We render this opinion only with respect to, and we express no opinion herein concerning the application or effect of the laws of any jurisdiction other than, the existing Delaware General Corporation Law now in effect. We express no opinion with respect to the securities or “blue sky” laws of any state.
Based upon, and subject to, the foregoing, it is our opinion that when (i) the 120,668,657 shares of Class A Common Stock that may be issued and sold by the Company (a) upon the exercise or settlement of awards to be granted under the 2021 Plan, (b) upon the exercise or settlement of awards granted under the 2019 Plan, (c) upon the exercise of awards granted under the 2013 Stock Plan, (d) upon the exercise of awards granted under the Tagomi Plan, (e) upon the exercise of awards granted under the Bison Plan, (f) pursuant to the conversion of the shares of Class B Common Stock that are subject to issuance by the Company upon the exercise of awards granted under the 2013 Plan, and (g) pursuant to purchase rights to be granted under the Purchase Plan, and (ii) the 16,857,927 shares of Class B Common Stock that are subject to issuance by the Company upon the exercise of awards granted under the 2013 Plan, have been issued and sold by the Company against the Company’s receipt of payment therefor (in an amount and type of consideration not less than the par value per Share) in accordance with the terms (including, without limitation, payment and authorization provisions) of the applicable Plan, and have been duly registered on the books of the transfer agent and registrar for the Shares in the name or on behalf of the holders thereof, such Shares will be validly issued, fully paid and non-assessable.
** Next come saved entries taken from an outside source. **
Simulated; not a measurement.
{"formula": "CuInTe2", "space_group": "R3m", "property": "optical response and colour of a metal", "method": {"name": "r²SCAN+rVV10", "program": "dft", "known_error": "In our tests on 21 metals, its reflectance near 633 nm missed the measured one by 4 percentage points in the median, but by 19 to 28 in copper, TiN and AuAl₂, and in an earlier test by 38 in VN."}, "notes": ["The spectrum is that of independent particles, without local fields or spin–orbit coupling. The free electrons' damping isn't calculated, but taken as 0.1 eV. The transitions between bands are smeared by 0.1 eV, and their lifetimes, which would smooth peaks and dips, are left out.", "A reflectance is a flat surface's at normal incidence, and the colour is that of its mirror reflection in daylight. They and ε are means over polarisations. The film is free-standing and has that mean ε, and the sunlight is AM1.5G. The sphere is far smaller than the wavelength, and a value for a range is a mean over photon energy. The dip is the lowest clear local minimum from 390 to 750 nm, and its place is only rough.", "r²SCAN+rVV10 puts the filled d bands of Cu too high, so any transitions from them begin too low, in a true metal by some tenths of an eV.", "The remaining notes are on the crystal's structure and ground state.", "r²SCAN+rVV10 puts Cu's and Ag's filled d levels too high, so such a compound's gap is typically 0.6 to 1.1 eV too narrow, and can close."], "caution": "Some of these results are doubtful; see the notes after them.", "structure": {"cell": {"a": 4.368, "c": 21.603}, "sites": [["Cu", "3a", 0, 0, 0], ["In", "3a", 0, 0, 0.4813], ["Te", "3a", 0, 0, 0.3551], ["Te", "3a", 0, 0, 0.8771]], "relaxed_in": "r²SCAN+rVV10", "starting_structure": "a calculated one from the Materials Project"}, "values": {"unscreened_plasma_energy_of_free_electrons_eV": null, "polarisation_of_plasmon_and_onset": "none, as they are those of the mean ε", "lowest_plasmon_eV": null, "interband_onset_eV": null, "reflectance_percent": {"450 nm": 35, "550 nm": 32, "633 nm": 31, "650 nm": 31}, "permittivity_at_633_nm": {"ε1": 8.9, "ε2": 5.5}, "dip_in_reflectance": {"wavelength_nm": 620, "reflectance_percent": 31}, "interband_ε2": {"0.5 eV": 3.8, "0.75 eV": 2.6, "1 eV": 3.7, "1.25 eV": 6.3, "1.5 eV": 8.9, "2 eV": 5.4, "3 eV": 9.6, "5 eV": 10}, "colour_CIELAB": {"L*": 63, "a*": 0, "b*": -5, "C*": 5}, "sunlight_absorbed_by_an_opaque_piece_percent": 67, "daylight_through_a_10_nm_film_percent": 51, "width_of_hyperbolic_range_eV": 0.0, "absorption_of_a_small_sphere_in_water_um2_per_um3": {"400 to 700 nm": 7.6, "700 to 1350 nm": 3.2}, "mean_interband_ε2_from_800_to_2500_nm": 4.9}, "ground_state": {"method": "r²SCAN+rVV10", "program": "dft", "energy_above_hull_meV_per_atom": 50, "magnetic_order": "none"}, "notes_on_the_results": {"notes": ["In this method it is a semimetal, whose few free carriers depend on how the Fermi level is smeared. Their plasma energy comes out about 0.7 eV, which is too rough to count as a value, and the plasmon gets none either.", "Up to 8 eV, the mean ε₂ of the transitions between bands has local peaks of 9.1 at 1.5 eV and 14 at 4.5 eV. It is already over 1 at 0.3 eV, the lowest energy that is looked at, so no onset is given.", "At 633 nm, depending on the polarisation, it reflects 28% across c and 36% along c, a contrast of 8 points.", "The absorption of a small sphere of it in water has no strong, clear peak between 0.5 and 5 eV, but rises to 47 μm² per μm³ by 5 eV. The sphere's plasmon needs ε₁ near −3.5 and a small ε₂.", "From 4.67 eV to 5.30 eV, ε₁ is negative for one polarisation and positive for another. But to count as hyperbolic it has to be larger in size than ε₂ in both, and no such range is 0.05 eV wide. Within that stretch it comes nearest at 5.00 eV, where ε is 1.0 + 10i across c and −3.4 + 9.8i along c.", "The remaining notes are on the crystal's structure and ground state.", "The crystal lies 50 meV per atom above another structure of this formula, a measured one (COD 1542207) in space group I-42d."]}, "run_times": {"this_property": ["r²SCAN+rVV10 single point with independent-particle optics (4 atoms, 500 k-points, 66 bands, k·p interpolation between the k-points): 37 s on 4 vCPUs (AMD EPYC)."]}}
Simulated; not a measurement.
{"formula": "Na5Cr3F14", "space_group": "P2_1/c", "property": "altermagnetism and spin splitting", "method": {"name": "r²SCAN+U (U = 1 eV on Cr)", "program": "dft", "known_error": "Its classing of a given order agreed with a second analysis for all 137 antiferromagnets in our tests, and r²SCAN overstated the largest splitting by 40% in the one metal that we set against photoemission (Yang et al., arXiv:2405.12575)."}, "notes": ["These values belong to the calculated collinear order, which may well not be the real one, and another order would have others.", "The remaining notes are on the crystal's structure and ground state.", "In our tests on five chlorides and bromides, the gap in r²SCAN with a U was up to 1.5 eV too narrow. We have tested no fluoride, whose gap may be several eV too narrow.", "r²SCAN+U can choose the wrong magnetic order, or give one to a crystal that really has none."], "caution": "Some of these results are doubtful; see the notes after them.", "values": {"is_altermagnet": true, "largest_spin_moment_within_a_sphere_μB": 2.4, "wave_type": "d", "mean_splitting_in_the_top_1_eV_of_filled_states_eV": 0.003, "mean_splitting_in_the_bottom_1_eV_of_empty_states_eV": 0.003, "largest_splitting_in_those_filled_states_eV": 0.025, "is_clearly_below_other_sorts_of_order": false, "best_other_order_less_best_altermagnet_meV_per_magnetic_atom": null}, "structure": {"cell": {"a": 7.242, "b": 7.169, "c": 12.626, "beta": 124.38}, "sites": [["Na", "2a", 0, 0, 0], ["Na", "4e", 0.0101, 0.2314, 0.7361], ["Na", "4e", 0.4903, 0.6907, 0.2498], ["Cr", "2b", 0.5, 0, 0], ["Cr", "2c", 0, 0, 0.5], ["Cr", "2d", 0.5, 0, 0.5], ["F", "4e", 0.1052, 0.6601, 0.1431], ["F", "4e", 0.1491, 0.2097, 0.6086], ["F", "4e", 0.1819, 0.5038, 0.3842], ["F", "4e", 0.255, 0.5847, 0.0035], ["F", "4e", 0.3028, 0.0522, 0.3234], ["F", "4e", 0.4554, 0.5674, 0.63], ["F", "4e", 0.4811, 0.2478, 0.5495]], "relaxed_in": "r²SCAN+U (U = 1 eV on Cr)", "starting_structure": "a measured one from the Crystallography Open Database"}, "ground_state": {"method": "r²SCAN+U", "program": "dft", "energy_above_hull_meV_per_atom": 6, "magnetic_order": "antiferromagnetic", "kind_of_order_is_decided_in_this_method": false}, "notes_on_the_results": {"notes": ["In the calculated order, spins are opposed in all of the Cr1–Cr3 pairs at 3.58 Å and in all of the Cr2–Cr3 pairs at 3.62 Å. An element's sites are numbered as they come in the structure. The real crystal's pattern can be another.", "It is an altermagnet, of d-wave type. No translation or inversion takes one spin's atoms to the other's, but a twofold screw rotation does. So the two spins' bands are split, with a sign that changes across two surfaces through Γ. Of the orders that were searched, the best that isn't an altermagnet came out no higher than it. That compares the best order of each sort on the structure and k-points of the search's rougher runs, and so leaves out what each gains by relaxing. An order that alternates from cell to cell is no altermagnet. For each of the 7 distinct ways to double the cell, the one that is most like this order was also run, with no atom moved from this order's own relaxed structure. The lowest of those, which alternates across the (001) planes, lies within 0.5 meV per Cr of it, which is too close to rank.", "The splittings leave out spin–orbit coupling, and are between each band and the same band of the other spin at its k-point. A mean splitting is over a mesh of 251 k-points that is skewed to keep off the planes where symmetry allows no splitting. The largest splitting found in the top 1 eV of the filled states is 0.025 eV, between −0.37 and −0.35 eV from the valence top, at a point near k = (0.22, 0.27, 0.02). Bands are paired in order of energy, which understates a splitting where they cross. Here k is in the reciprocal axes of the conventional cell.", "The remaining notes are on the crystal's structure and ground state.", "The magnetic order is undecided, since the lowest states are too close to rank with confidence.", "The gap depends on the order: in r²SCAN+U and on the same k-points, another state, with a net moment of 3.0 μB per formula unit, has a gap that is 0.06 eV narrower."]}, "run_times": {"this_property": ["r²SCAN+U single point with band energies (44 atoms, 72 k-points, bands at 125 k-points, spin-polarised): 1.9 min on 16 vCPUs (AMD EPYC).", "r²SCAN+U single point, 8 runs (spin-polarised): from 33 s (44 atoms, 32 k-points) to 70 s (88 atoms, 16 k-points) on 16 vCPUs (AMD EPYC), summing to 7.2 min.", "Together these used 2.4 vCPU-hours."]}}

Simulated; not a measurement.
{"formula": "Tl2HoInI6", "space_group": "R3", "property": "relaxed structure and formation energy", "method": {"name": "r²SCAN+rVV10", "program": "our DFT code"}, "notes": ["A learned potential took the relaxation's first steps, and DFT finished it. No distortion of lower symmetry was looked for, except any that an order of spins or orbitals brings, so the crystal may be unstable against one.", "The values with spin–orbit coupling rest on a further run, with no atom moved. All the others leave it out. In our tests on six compounds, our DFT code and VASP differed by 0.01 eV per atom on average in the coupling's effect on the formation energy.", "The hull is built from a list of measured and predicted phases of these elements, in the same method. Most of those were relaxed by a learned potential and then loosely by DFT, which in a few left the potential's cell as it was.", "A label such as Tl1 counts that element's sites, in the structure's order.", "Our list of phases has no other structure of this formula, so none was compared.", "Ho is calculated as trivalent, with its 4f electrons held in the core, so their moment and levels are left out. Its PAW file is pslibrary's, regenerated with an added f projector that was set by agreement with VASP.", "Holding 4f in the core leaves false steps in formation energy from one lanthanide to the next. The energy above the hull mostly cancels these steps. A frozen 4f shell overstates the lanthanides' contraction. In our r²SCAN tests against measured cells, insulators' volumes were typically 2% too large with Pr or Nd and 1 to 2% too small with Dy to Tm, against 0.5% too large with Y, La or Lu.", "The gap in r²SCAN+rVV10 is usually too narrow, but the 4f levels that are left out, above all Pr's and Tb's, can really lie inside a wide gap, and make the real one narrower still.", "With spin–orbit coupling a gap in r²SCAN+rVV10 is usually too narrow, so it needn't be nearer the real one than the gap without.", "Its values with spin–orbit coupling are our DFT code's without it, plus the changes that VASP finds in r²SCAN, since our DFT code can't add it with our PAW files that hold 4f electrons in the core."], "structure": {"cell": {"a": 8.577, "c": 20.753}, "sites": [["Tl", "3a", 0, 0, 0], ["Tl", "3a", 0, 0, 0.4787], ["Ho", "3a", 0, 0, 0.6907], ["In", "3a", 0, 0, 0.2011], ["I", "9b", 0.0221, 0.4029, 0.4376], ["I", "9b", 0.0602, 0.6818, 0.2697]], "relaxed_in": "r²SCAN+rVV10", "before_relaxation": {"source": "a calculated one from the Alexandria database", "space_group": "R3", "cell": {"a": 8.591, "c": 22.346}, "sites": [["Tl", "3a", 0, 0, 0], ["Tl", "3a", 0, 0, 0.4899], ["Ho", "3a", 0, 0, 0.6893], ["In", "3a", 0, 0, 0.1964], ["I", "9b", 0.0209, 0.3979, 0.4309], ["I", "9b", 0.0641, 0.6909, 0.2727]]}}, "values": {"formation_energy_eV_per_atom": -0.989, "energy_above_hull_meV_per_atom": 49, "band_gap_eV": 2.67, "gap_is_direct": false, "least_direct_gap_eV": 2.78, "density_g_per_cm3": 5.46, "volume_Å3_per_atom": 44.08, "magnetic_order_without_4f_moments": "none", "formation_energy_with_spin_orbit_eV_per_atom": -0.947, "band_gap_with_spin_orbit_eV": 2.54, "least_direct_gap_with_spin_orbit_eV": 2.6, "dimensions_of_bonding": 3, "is_polar": true, "nearest_neighbours_Å": {"Ho–I": 3.0, "In–I": 3.34, "Tl–I": 3.46}, "neighbours": {"Tl1": "6 I (3 at 3.46 and 3 at 3.54 Å) [TlI₆ octahedron, angles 73 to 106°]", "Tl2": "6 I (3 at 3.47 and 3 at 3.53 Å)", "Ho": "6 I (3 at 3.00 and 3 at 3.02 Å) [HoI₆ octahedron, angles 87 to 93°]", "In": "6 I (3 at 3.34 and 3 at 3.45 Å) [InI₆ octahedron, angles 82 to 103°]", "I1": "1 Ho at 3.00 Å, 1 In at 3.45 Å and 2 Tl at 3.47 and 3.54 Å", "I2": "1 Ho at 3.02 Å, 1 In at 3.34 Å and 2 Tl at 3.46 and 3.53 Å"}, "lowest_mixture_of_other_formulas": [{"formula": "HoI3", "space_group": "R-3", "share_of_atoms": 0.4, "formation_energy_eV_per_atom": -1.611, "structure_is_by_analogy": true}, {"formula": "TlI", "space_group": "Cmcm", "share_of_atoms": 0.4, "formation_energy_eV_per_atom": -0.724, "structure_is_from": "the Materials Project"}, {"formula": "InI", "space_group": "Cmcm", "share_of_atoms": 0.2, "formation_energy_eV_per_atom": -0.522, "structure_is_from": "the Materials Project"}], "energy_above_that_mixture_meV_per_atom": 49}, "notes_on_the_results": {"notes": ["Through its 6 I, Tl1 shares a face with 1 In, edges with 3 Ho, and corners with 6 Tl (Tl–I–Tl 112 to 129°) and 3 In. Through its 6 I, Tl2 shares a face with 1 Ho, edges with 3 In, and corners with 6 Tl (Tl–I–Tl 112 to 129°) and 3 Ho. Through its 6 I, Ho shares a face with 1 Tl, edges with 3 Tl, and corners with 3 Tl and 6 In. Through its 6 I, In shares a face with 1 Tl, edges with 3 Tl, and corners with 3 Tl and 6 Ho.", "The formation energy is relative to hcp Tl, hcp Ho (taken without spin, though weak 5d moments would lower that metal by about 20 meV per atom in r²SCAN with 4f frozen), fcc In and solid I₂.", "No moments survive from a start with parallel spins.", "The band gap is indirect, from the zone-boundary point k = (0, 0, 1.5) to the zone-boundary point k = (0.5, 0, 0.5). The least direct gap lies at the zone-boundary point k = (0, 0, 1.5). Here k is in the reciprocal axes of the conventional cell.", "In VASP's r²SCAN, the gap with spin–orbit coupling is 2.58 eV, against 2.72 eV without it. Its band edges weren't searched for again with spin–orbit coupling, so its gap with that may be too wide."], "on_the_method": {"known_error": "On compounds with a large volume per atom in our tests, it missed measured formation enthalpies by 0.06 eV per atom and volumes by 1.7% on average. Its competing phases and elements may have used any of our builds. Put on one zero, their energies agreed within 0.13 meV per atom in nine of ten, but about one magnetic run in fifty ended in another state."}}, "run_times": {"relaxation_and_ground_state": ["The learned potential PET-OMat, first guess at the structure, which DFT may not use (10 atoms): 8 s on 4 vCPUs (AMD EPYC).", "Our DFT code, r²SCAN+rVV10 single point (10 atoms, 25 k-points, spin-polarised): 30 s on 4 vCPUs (Intel Xeon).", "Our DFT code, r²SCAN+rVV10 relaxation, 3 runs (10 atoms): from 12 s (25 k-points, 7 steps) to 13 s (98 k-points, 2 steps) on 16 vCPUs (Intel Xeon), summing to 37 s.", "Our DFT code, r²SCAN+rVV10 single point with band energies, 2 runs (10 atoms, 3×3×3 k-mesh): 7 s (bands at 44 k-points) and 16 s (bands at 34 k-points) on 16 vCPUs.", "Our DFT code, r²SCAN+rVV10 single point with band energies (10 atoms, 3×3×3 k-mesh, bands at 15 k-points): 32 s on 4 vCPUs (Intel Xeon)."]}}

We consent to the use of this opinion as an exhibit to the Registration Statement and further consent to all references to us, if any, in the Registration Statement, the prospectuses constituting a part thereof and any amendments thereto. We do not thereby admit that we are within the category of persons whose consent is required under Section 7 of the Securities Act or the rules and regulations of the Commission thereunder. This opinion is intended solely for use in connection with issuance and sale of the Shares subject to the Registration Statement and is not to be relied upon for any other purpose. In providing this letter, we are opining only as to the specific legal issues expressly set forth above, and no opinion shall be inferred as to any other matter or matters. This opinion is rendered on, and speaks only as of, the date of this letter first written above, and does not address any potential change in facts or law that may occur after the date of this opinion letter. We assume no obligation to advise you of any fact, circumstance, event or change in the law or the facts that may hereafter be brought to our attention, whether or not such occurrence would affect or modify any of the opinions expressed herein.